For the past two decades, studies have revealed that boys tend to excel in math and science, whereas girls outshine them in reading and writing. Until recently, this theoretical disparity remained the gospel for some people. However, the No Child Left Behind Act of 2001 led to research results that were quite different.
The No Child Left Behind Act of 2001 was created to required school administrators, principals and educators to be held accountable for student achievement. The government assesses school performance by examining student results in standardized testing and then dispenses federal funding to schools. The evaluations of these standardized test results has allowed researchers to discover that girls score just as well as the boys on the math portion of the tests.
Before the standardized test, the benchmark for testing students in math, reading and other subjects was set by the National Assessment of Educational Progress, which was conducted by the U.S. Department of Education. The tests were not set up to reveal the individual success of each student but rather the development of a group of students. For example, the only grades tested were grades 4, 8 and 12. The findings were then used to track the academic trend between boys and girls.
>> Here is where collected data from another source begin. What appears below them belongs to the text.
Simulation summary

With r2SCAN meta-GGA, we obtain for alpha-PbBiVO5 a wavenumber of the lowest-lying optical phonon at the Brillouin zone centre (negative if imaginary) of 41.86 cm⁻¹, an average ε_∞ of 4.869 and a zero-frequency electronic refractive index (directional average) of 2.207.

Simulation summary

## (110)-oriented Y4CN surface [Imma], film thickness 10.0 Å
PBEsol results
E_surf: 1.01 J/m²

## (110)-oriented In8Sn surface [I4/mmm], film thickness 6.8 Å
PET-OMAD-S (machine-learned potential) results
E_surf: 0.40 J/m²

## BaCaAg2Zn2 [P-3m1], (11-20) surface, 4.7 Å film
r²SCAN+SOC results
E_surf: 0.76 J/m²

## (100)-oriented YbGa2Al2 surface [I4/mmm], film thickness 4.1 Å
HSE06 results
remark: doubtful: it includes the strain energy of another functional's geometry
E_surf: 0.97 J/m²

## Ga3AlN2P2 [R3m], (11-20) surface, 7.0 Å film
r²SCAN+SOC results
remark: doubtful: it includes the strain energy of another functional's geometry
E_surf: 0.57 J/m²

## (010)-oriented Pb3SnSe2Te2 surface [Cm], film thickness 8.8 Å
HSE06 results
E_surf: 0.20 J/m²

## (001)-oriented Ru2Si surface [C2/m], film thickness 5.4 Å
r2SCAN results
E_surf: 2.61 J/m²

## FePtNi2 [I-4m2], (100) surface, 5.4 Å film
HSE06 results
remark: doubtful: it includes the strain energy of another functional's geometry
E_surf: 1.99 J/m²

## (110)-oriented Zr4Al surface [I4/m], film thickness 14.9 Å
PBEsol results
E_surf: 2.10 J/m²

## (10-10)-oriented Fe2Co2PtNi surface [P-3m1], film thickness 14.0 Å
r²SCAN+rVV10 results
remark: doubtful: it includes the strain energy of another functional's geometry
E_surf: 2.66 J/m²

## Pt8Sn [I4/mmm], (110) surface, 11.8 Å film
PBEsol results
E_surf: 2.22 J/m²

## (11-20)-oriented La2Cu2GeSn surface [P-6m2], film thickness 6.6 Å
PET-MAD-S 1.6 (machine-learned potential) results
E_surf: 1.28 J/m²

## (100)-oriented Mn3B4 surface [Immm], film thickness 4.4 Å
HSE06 results
remark: doubtful: it includes the strain energy of another functional's geometry
E_surf: 2.61 J/m²

## (010)-oriented Au2Zn3 surface [Fdd2], film thickness 13.2 Å
PBEsol results
E_surf: 1.06 J/m²

## (100)-oriented In2GaP2Sb surface [I-4m2], film thickness 4.2 Å
PBEsol results
E_surf: 0.48 J/m²

## (100)-oriented AgCu2Al2 surface [P4/mbm], film thickness 3.6 Å
EAM (force field) results
E_surf: 1.31 J/m²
DFT results

Crystal, Symmetry, System, Theory, Theoretical bandgap energy [eV]
BaLaPd6Au4 intermetallic, Immm, -, HSE, 0.0
tungsten arsenide WAs2, C2/m, under uniaxial strain of +2% in the [010] direction, GGA-PBEsol, 0.0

{"formula": "ZnInAsTe", "sg": "R3m, rhombohedral", "case": "(11-20) surface, 6.4 Å film", "xc": "HSEsol+SOC", "CBM depth below vacuum [eV]": 4.14}
{"formula": "Pb2SnSSe2", "sg": "Imm2, orthorhombic", "case": "(010) surface, 12.0 Å film", "xc": "DFT (PBEsol)", "CBM depth below vacuum [eV]": 3.61}
{"formula": "BaZrPd2Sb2", "sg": "P-3m1, trigonal", "case": "(11-20) surface, 9.1 Å film", "xc": "r2SCAN meta-GGA", "CBM depth below vacuum [eV]": 3.50}
{"formula": "RhTeBr", "sg": "P21/m, monoclinic", "case": "two-dimensional (2D) nanosheet, 4 layers", "xc": "HSE12s", "CBM depth below vacuum [eV]": 5.34}
{"formula": "FrPbBi", "sg": "Imm2, orthorhombic", "case": "(010) surface, 10.8 Å film", "xc": "HSE12", "CBM depth below vacuum [eV]": 2.52}
{"formula": "Li2O", "sg": "P42/mnm, tetragonal", "case": "(110) surface, 9.1 Å film", "xc": "DFT (PBEsol)", "CBM depth below vacuum [eV]": 1.12}
{"formula": "Pb3Sn2S4Se", "sg": "I4mm, tetragonal", "case": "(100) surface, 8.3 Å film", "xc": "HISS", "CBM depth below vacuum [eV]": 3.30}
{"formula": "Pb4GeTe5", "sg": "I4, tetragonal", "case": "(110) surface, 21.3 Å film", "xc": "DFT (PBEsol)", "CBM depth below vacuum [eV]": 3.64}
{"formula": "ScTaO4", "sg": "Pmn21, orthorhombic", "case": "(100) surface, 3.9 Å film", "xc": "rMS-RPBEl", "CBM depth below vacuum [eV]": 2.28}
{"formula": "SnZnSSe", "sg": "P3m1, trigonal", "case": "two-dimensional (2D) nanosheet, 3 layers", "xc": "HISS", "remark": "doubtful", "CBM depth below vacuum [eV]": 3.82}
{"formula": "AgGaTe2", "sg": "P21/c, monoclinic", "case": "(100) surface, 7.6 Å film", "xc": "HISS+SOC", "CBM depth below vacuum [eV]": 3.21}
{"formula": "orthorhombic SiAs2", "case": "two-dimensional (2D) nanosheet, 3 layers", "xc": "HSE06+D3", "CBM depth below vacuum [eV]": 3.76}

Simulation summary

Compound  System  Theory  Remark  Result
SiN(CH3)2 adsorbed on Si-terminated tetragonal MoSi2(112)  -  rev-vdW-DF2  some starts fell apart, so it may be short-lived  nearest-neighbour N_ads–Si_surf distance 1.91 angstrom; shortest bond between an Si atom of the adsorbate and an Si atom of the surface 2.40 angstrom; nearest-neighbour Si_ads–Mo_surf distance 2.73 angstrom; C–N bond length in the adsorbate 1.48 angstrom; N–Si bond length in the adsorbate 2.05 angstrom
In-doped Si$_{3}$Ge (P-4m2, 2.08% of Si sites substituted, 7.5×10²⁰ cm⁻³)  ordered alloy, periodic array of neutral dopants, site beside 2 Si and 2 Ge, at the undoped r2SCAN lattice, site symmetry mm2, no spin-orbit coupling  LAK on r²SCAN geometries  the same calculation in HSE06 missed its lab check; another form is close in energy, and other methods may prefer it  conductivity effective mass of the undoped host with the same number of holes in the rigid-band model 0.359 m_0; unscreened plasma frequency ħω_p (rigid-band model of the undoped host, same hole density) 1.70 eV
gaseous CFI  name: fluoroiodomethylene  PBE0-D3(BJ)//ωB97X-D3(BJ)  not checked against measurements  E(neutral) − E(anion) with both at the neutral equilibrium geometry 1.27 eV; AEA 1.69 eV; VDE (anion) 2.20 eV
clean Si(100)-p(2×2) with buckled dimers  C atom (in C3H9Si; bonded to 3 H and Si; one of 3 alike) of reacted SiMe3F (split into C3H9Si (on Si) and F (on Si)), at a coverage of 0.85/nm²  r²SCAN ΔSCF on r²SCAN+rVV10 geometries  not checked against measurements; other products may be lower  core-level C 1s binding-energy shift (relative to C bonded to 3 H and Si in gaseous SiMe3F) -1.06 eV; initial-state part of the C 1s shift (relative to C bonded to 3 H and Si in gaseous SiMe3F) 0.60 eV; final-state (screening) part of the C 1s shift (relative to C bonded to 3 H and Si in gaseous SiMe3F) -1.66 eV
gas-phase reaction e + SbOBr$_{3}$ → SbOBr$_{2}$⁺ + Br + 2e with rearrangement of the fragment ion  -  B2GP-PLYP-D3(BJ)//ωB97X-D3(BJ)  not checked against measurements  thermochemical onset at 0 K 10.99 eV
the aqueous reaction H2O2 + Si(OH)3(N(SiH3)2) → Si(OH)3(OOH) + SiH3(NHSiH3)  undissociated molecules at 1 mol/L in pure water, no explicit solvent  LC-ωPBE-D3(BJ)/SMD//B3LYP-D4  checked against only a few measurements  reaction free energy at 25 °C -8.1 kJ/mol
Ni(CH3N(CH3)CHCH(CH3)O)(dmap) adsorbed on Si-terminated NiSi2(111)  dmap: 1-dimethylamino-2-propoxide  rev-vdW-DF2  -  nearest-neighbour Ni_ads–Si_surf distance 2.20 angstrom; shortest bond between an Ni atom of the adsorbate and an Ni atom of the surface 2.55 angstrom; nearest-neighbour O_ads–Si_surf distance 1.68 angstrom; nearest-neighbour N_ads–Si_surf distance 2.05 angstrom; maximum C-C bond length within the adsorbate 1.54 angstrom; longest C-O bond length in the adsorbate 1.46 angstrom
baddeleyite (zirconium(IV) oxide)  substitutional tungsten on the zirconium site, total spin moment of 0 μB in the +2 charge state and 1 μB in the +1 charge state  HISS  such values missed their lab check  photon energy of vertical emission on electron capture at charge +2, if radiative 1.84 eV; vertical photoionisation energy for electron release from charge state +1 3.83 eV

compound  space group  system  functional  remark  surface energy [J/m2]  experimental value
(11-20)-oriented Hg5Te4S surface  R3m  -  DFT-r2SCAN  -  0.12  -
K2(N3)Br  R-3m  (10-14) surface  DFT-r2SCAN  -  0.11  -
Mn6Fe7  R-3m  (01-12) surface  DFT-r2SCAN  -  2.05  -
(0001)-oriented CrSi2-type Sn2Hf surface  -  -  DFT-r2SCAN  -  1.30  -
(103)-oriented SnZrMg2 surface  P4/nmm  -  DFT-r2SCAN  -  0.81  -
(10-2)-oriented CuLi2F4 surface  Pc  -  DFT-r2SCAN  may be polar  0.58  -
Ta18AlGe11  C2  (110) surface  DFT-r2SCAN  -  1.70  -
(102)-oriented FeVAs2 surface  Pmc21  -  DFT-r2SCAN  -  1.17  -
GdMg2Ir  Cmcm  (010) surface  DFT-r2SCAN  -  0.86  -
(041)-oriented SnPdLi4 surface  Cmcm  -  DFT-r2SCAN  perhaps lowered by a distortion  0.73  -
(110)-oriented AlCuCl4 surface  P-42c  -  DFT-r2SCAN  -  0.17  -
(100)-oriented rock salt ZrC surface  Fm-3m  -  DFT (LDA)  -  1.96  ZrC (Fm-3m): mean surface energy = 0.9 J/m²
(11-2)-oriented GaIn2Cu3Se6 surface  C2  -  DFT-r2SCAN  -  0.44  -
(301)-oriented SnRh2Ho surface  I4/mmm  -  DFT-r2SCAN  -  1.41  -
(310)-oriented Ga15ScTe8Se32 surface  I-4  -  DFT-r2SCAN  may be polar  0.30  -
TeSeO4  Ima2  (011) surface  DFT-r2SCAN  -  0.35  -
(010)-oriented Ga3SbTe3 surface  Cm  -  r²SCAN+rVV10  -  0.48  -
(40-3)-oriented Ba6Sb3O2 surface  C2/m  -  DFT-r2SCAN  -  0.34  -
(11-21)-oriented AlIrZr surface  P-62m  -  DFT-r2SCAN  -  1.84  -
(11-1)-oriented CuPrSe2 surface  P21/c  -  DFT-r2SCAN  -  0.43  -
(211)-oriented GaNb4B surface  P4/mcc  -  DFT-r2SCAN  -  2.67  -
(211)-oriented CoFe3 surface  P4/mmm  -  DFT-r2SCAN  -  2.83  -
(114)-oriented In2Mg4N surface  I41/amd  -  DFT-r2SCAN  perhaps lowered by a distortion  0.91  -
(11-21)-oriented SnIrZr surface  P-62m  -  DFT-r2SCAN  -  1.40  -
(112)-oriented IrFeSr2O6 surface  P-1  -  DFT-r2SCAN  -  1.25  -
(010)-oriented wurtzite-derived MgGeN2 surface  -  -  DFT-PBEsol  -  1.80  -
Tl24CdZn7Cl40  I-4m2  (100) surface  DFT-r2SCAN  -  0.17  -
(10-17)-oriented Sc2ON surface  R-3m  -  r²SCAN+rVV10  -  1.83  -
LiMg2Ag2  Cmcm  (021) surface  DFT-r2SCAN  -  0.91  -
(110)-oriented KGdC2O6 surface  C2/c  -  DFT-r2SCAN  -  0.53  -
(013)-oriented Fe4Mn surface  Fmmm  -  DFT-r2SCAN  -  2.12  -
(0001)-oriented C14 Be2Fe surface  -  -  DFT-r2SCAN  -  2.88  -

Calculated properties

Calculations on an O atom (neighbours Zn at 1.95 Å (which has 4 O), Zn at 2.04 Å (4 O), In at 2.13 Å (5 O), In at 2.38 Å (6 O); 2.61 Å from the defect) at interstitial H (charge 0; as H on metal; nearest metals Zn at 1.7 Å, In at 1.9 Å, Ga at 2.8 Å, Zn at 2.8 Å and In at 2.9 Å) in non-crystalline InGaZnO4 with LAK on r2SCAN geometries (remark: a learned potential made the glass; the structure isn't a minimum in HSE06; this form is never the stable one in HSE06) yield a net s spin on the atom (in its PAW sphere) of 0.002 electrons and a net p spin on the atom (in its PAW sphere) of 0.064 electrons.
Computed values

HfGeSi4P8 [I-4]; PBEsol; V/N: 18.1 A^3/atom
CuPt-ordered GaAlAs2, +3.6% uniaxial strain parallel to [0001]; PET-OMAD-S (machine-learned potential); strain energy per atom: 10.54 meV/atom; stress along the uniaxial loading direction (positive for tension): 4.068 GPa
HfSnO4 [Pnc2]; r2SCAN; calculated energy band gap: 3.75 eV
NiAs-type PtSn [P6_3/mmc], +2% uniaxial strain parallel to [1-100]; PBEsol; V/N: 20.1 A^3/atom; vs experimental value: unstrained PtSn (P63/mmc): volume = 19.91 Å³/atom (diffraction)
Ba2RuTaO6 [P4/mmm]; HSEsol; total magnetic moment per atom: 0.11 μB/atom
NaY2Zn8In [Pmm2], +1.6% uniaxial strain parallel to [001]; PBE; a: 4.471 Å; unit-cell parameter b: 6.648 Å; c-axis lattice parameter: 7.896 Å; theoretical density: 5.933 g cm⁻³; average nearest-neighbor distance ⟨d_NN⟩: 2.749 Å; minimum first-shell distance around Zn: 2.583 Å
zinc metasilicate (ZnSiO3) [C2/m]; PET-MAD-S 1.6+D3(BJ) (machine-learned potential); V/N: 9.3 A^3/atom; vs experimental value: ZnSiO3 (C2/c): volume = 11.05 Å³/atom (diffraction)
CdZnS2 [P3m1], -1.2% uniaxial strain parallel to [0001]; PBEsol; strain energy per atom: 1.012 meV/atom; stress along the uniaxial loading direction (positive for tension): -1.154 GPa
RuCo4Cu [C2/m], +2.4% uniaxial strain parallel to [100]; PBE; total magnetic moment per atom: 1.06 μB/atom
Si9C [Imm2], +4.5% shear strain between [001] and [010]; GFN1-xTB (tight binding); strain energy per atom: 8.298 meV/atom; shear stress: 3.031 GPa
VOs2Al [Fm-3m]; PBEsol; calculated energy band gap: 0.00 eV
Mg2HgZnO4 [P4mm], P4mm ordered phase, 57% dissimilar pairs; MACE-MPA-0 (machine-learned potential); ΔE relative to the P4mm ordered structure (29% unlike pairs): -0.763 meV/atom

DFT results

r²SCAN+SOC run on tetragonal Ag2ZnSiTe4 [I-42m, no. 121], p-type conduction (remark: The undoped crystal's own electrons and holes change the coefficient by 10 μV/K or more up to 10¹⁸ per cm³ at 600 K and up to 10¹⁹ at 900 K, and the second set's often at heavier doping and lower temperature too. Those values, of which some even have their sign reversed, hang on the gap, and on giving electrons and holes the same relaxation time. r2SCAN usually makes a gap too narrow. HSE06 gives these bands a gap of 0.75 eV) finished: Seebeck coefficient at 900 K (doping 1e+18 per cm³) = -102 μV/K, Seebeck coefficient at 900 K (doping 1e+19 per cm³) = 228 μV/K, Seebeck coefficient at 900 K (doping 1e+20 per cm³) = 259 μV/K, Seebeck coefficient at 900 K (doping 1e+21 per cm³) = 122 μV/K
r²SCAN+SOC run on CaGa2As2O7 [R32], holes finished: Seebeck coefficient at 900 K (doping 1e+18 per cm³) = 841 μV/K, Seebeck coefficient at 900 K (doping 1e+19 per cm³) = 642 μV/K, Seebeck coefficient at 900 K (doping 1e+20 per cm³) = 444 μV/K, Seebeck coefficient at 900 K (doping 1e+21 per cm³) = 244 μV/K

At the rev-vdW-DF2 level, SiCl4 adsorbed on Mo(321) (remark: some starts fell apart, so it may be short-lived) shows a ΔE_ZPE,ads of 0 eV, a q_Bader(ads) of -0.24 e, a Δφ on adsorption at 1.11 nm² per adsorbate of -0.49 eV and a largest harmonic frequency of the adsorbed species of 576 1/cm.

According to rev-vdW-DF2, Ru(dmbd)(CO)3 adsorbed on Ru(10-11) (dmbd: 2,3-dimethylbutadiene) (remark: some starts fell apart, so it may be short-lived) has a ΔE_ZPE,ads of -0.12 eV, a q_Bader(ads) of -1.19 e, a Δφ on adsorption at 1.59 nm² per adsorbate of -0.48 eV and a largest harmonic frequency of the adsorbed species of 3106 1/cm.

According to rev-vdW-DF2, C6H6(ads) on Si-terminated TiSi2(111), C54 phase has a ΔE_ZPE,ads of 0.02 eV, a q_Bader(ads) of 0.02 e, a Δφ on adsorption at 1.36 nm² per adsorbate of -0.26 eV and a largest harmonic frequency of the adsorbed species of 3098 1/cm.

Calculated properties

| Compound | System | Method | Remark | Tension-positive in-plane stress of the strain-matched bulk in the direction of the 5.19 Å cell edge [GPa] | Bulk in-plane stress normal to the 5.19 Å cell axis at the film's strain (negative if compressive) [GPa] | Magnitude of the in-plane shear stress along the 5.19 Å cell edge in the bulk crystal at the same strain [GPa] |
|---|---|---|---|---|---|---|
| vacuum-separated HfO2 (010) slab containing 6 cation planes and constructed from the non-centrosymmetric orthorhombic structure (space group Pca2_1) | polar c direction, ε_∥ = +3% (biaxial), both faces bare | r2SCAN+rVV10 | not checked against measurements | 11.66 | 9.88 | 0.00 |
| vacuum-separated Hf0.5Zr0.5O2 (001) slab containing 6 cation planes and constructed from the non-centrosymmetric orthorhombic structure (space group Pca2_1) | polar axis c, Hf and Zr in alternate planes, at +3% biaxial strain, bare, faces named by its polarization as cut | r2SCAN+rVV10 | not checked against measurements | 12.70 | 10.90 | 0.05 |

Calculated properties

Formula & Space group & Method & Density [g/cm³] & Energy above competing phases [meV/atom] & Cohesive energy [eV/atom] & States at Fermi level [per eV per atom] \\
\hline
Ag$_2$HgZn$_2$ & I4/mmm, No. 139 & r2SCAN+rVV10 & 10.90 & 76 & 2.06 & 0.27 \\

First-principles data

Within hybrid DFT (HSE06), a neutral silicon vacancy in HfGeSi₂O₈ (Immm, No. 71) (48-site supercell) is found to have a computed widest gap near the Fermi level of 2.639 eV, a computed gap between filled and empty levels of 0.195 eV and a largest spin moment on one atom of 0.682 μB.

Within GW (G0W0@HSE06), strontium on the barium site in Ba₆ZrO₈ (I4/mmm, No. 139) (substituted fraction x = 1/12) is found to have a computed widest gap near the Fermi level of 4.219 eV and a computed gap between filled and empty levels of 4.219 eV.

Within hybrid DFT (HSE06), nitrogen on the oxygen site (next to 3 Ga) in ScInGa₂O₆ (Cm, No. 8) (substituted fraction x = 1/18) is found to have a computed widest gap near the Fermi level of 3.275 eV, a computed gap between filled and empty levels of 3.275 eV, a net spin moment of the cell of 1 μB and a largest spin moment on one atom of 0.736 μB.

Mo substituting for W in Sr2CoWO6 (P21/c) (1 in 4) was studied in LC-ωPBE (remark: doubtful), where its computed widest gap near the Fermi level equals 7.710 eV and its computed gap between filled and empty levels equals 7.710 eV.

HISS predicts that an indium substitutional on aluminum in Al1 Mo1 W2 (space group P4₂/mmc, #131) (substitution level 1/8) has a density of states within about 0.4 eV of the Fermi energy of 0.313 states/eV per atom.

GGA-PBEsol predicts that a neutral vacancy on the nickel sublattice (next to 2 Co, 3 Ni and 6 Si) in Co3 Ni3 Si4 (space group Pmm2, #25) (supercell size: 30 atoms) has a density of states within about 0.4 eV of the Fermi energy of 0.740 states/eV per atom, a spin polarization ratio near the Fermi energy of -17.22 %, a M_tot per cell of 3.656 μ_B and a largest atomic spin magnetic moment of 0.722 μ_B.

r²SCAN gives a neutral carbon interstitial in Co1 Fe1 Sb2 Ti2 (space group I4̄2d, #122) (supercell size: 24 atoms) a density of states within about 0.4 eV of the Fermi energy of 0.258 states/eV per atom, a M_tot per cell of 0.000 μ_B and a largest atomic spin magnetic moment of 0.272 μ_B.

HSE predicts that a neutral vacancy on the barium sublattice in Ag4 Ba2 Ge3 Sn1 (space group P4̄m2, #115) (supercell size: 30 atoms) has a density of states within about 0.4 eV of the Fermi energy of 0.442 states/eV per atom.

crystal; case; functional; remark; result
hydroxylated α-cristobalite SiO₂(101) (4.9 OH/nm², single silanols); "etch step (*O)2SnF2 + H2O(g) → (*O)SnF2(OH) + *OH (H2O breaking the Sn-O back bond; once the site has reacted with 1 HF; Sn in place of the reacting Si atom; the site also has a dative bond to *OH), lateral cell size: 1.63 nm²"; rev-vdW-DF2//r2SCAN+rVV10; not checked against measurements; "adsorption energy E_ads before reaction (negative = exothermic) -0.97 eV; reaction energy ΔEr (product relative to isolated reactants) -0.26 eV"
otherwise H-terminated Si(001)-(2×1); reaction SiH2Cl2(g) → SiH2Cl* + Cl* (dissociative adsorption) at the two atoms of one dimer (bare Ge and bare Ge), 2.36 nm² simulation cell; RPBE//r2SCAN+rVV10; not checked against measurements; "E_ads before reaction (negative = bound) 0.08 eV; ΔE_rxn from the separated reactants to the product -0.86 eV"
Si(111) with every top Si atom bearing a single H; etch step (*Si)3SiH + Cl2(g) → (*Si)2SiHCl + *SiCl (Cl2 breaking the Si-Si back bond), in-plane supercell area: 1.15 nm2; HSE06-D3(BJ)//r2SCAN+rVV10; not checked against measurements; "E_ads before reaction (negative = bound) -0.24 eV; ΔE (separated reactants → product, best site) -0.78 eV"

Even though standardized testing found that boys and girls performed evenly on math, the test did not show boys being even with girls in reading. The boys were not failing the reading portions of the tests, but they simply weren't doing as well as the girls. In fact, the National Assessment of Educational Progress test conducted in 2005 showed that boys in grade 4 scored better in reading than in 2003.
The Reading Gap
Researchers have searched for why girls do better in reading than boys. However, studies have discovered that boys may not read as well as girls because boys are just not engaged in reading and are not as well-behaved as girls. Research has shown that the reading disparity between the two sexes may start as early as preschool. According to a study conducted by researchers at Yale University, boys are expelled 4 ½ more times than girls, and most of the reasons for expulsion were due to behavioral issues.
The difference between the cognitive skills of boys and girls is not immense enough for alarm, but the difference in the way boys and girls behave may warrant more investigation. According to Steven Barnett, an Education Economics professor at Rutgers University, males are placed into reading groups based on their perceived behavior versus their actual reading ability. So boys have the capacity to read on the same level as girls, but they just don't behave as well as girls and thus lose out on the opportunity. Barnett also believes that boys may be primed for schools, but it's the schools that are not primed for the boys.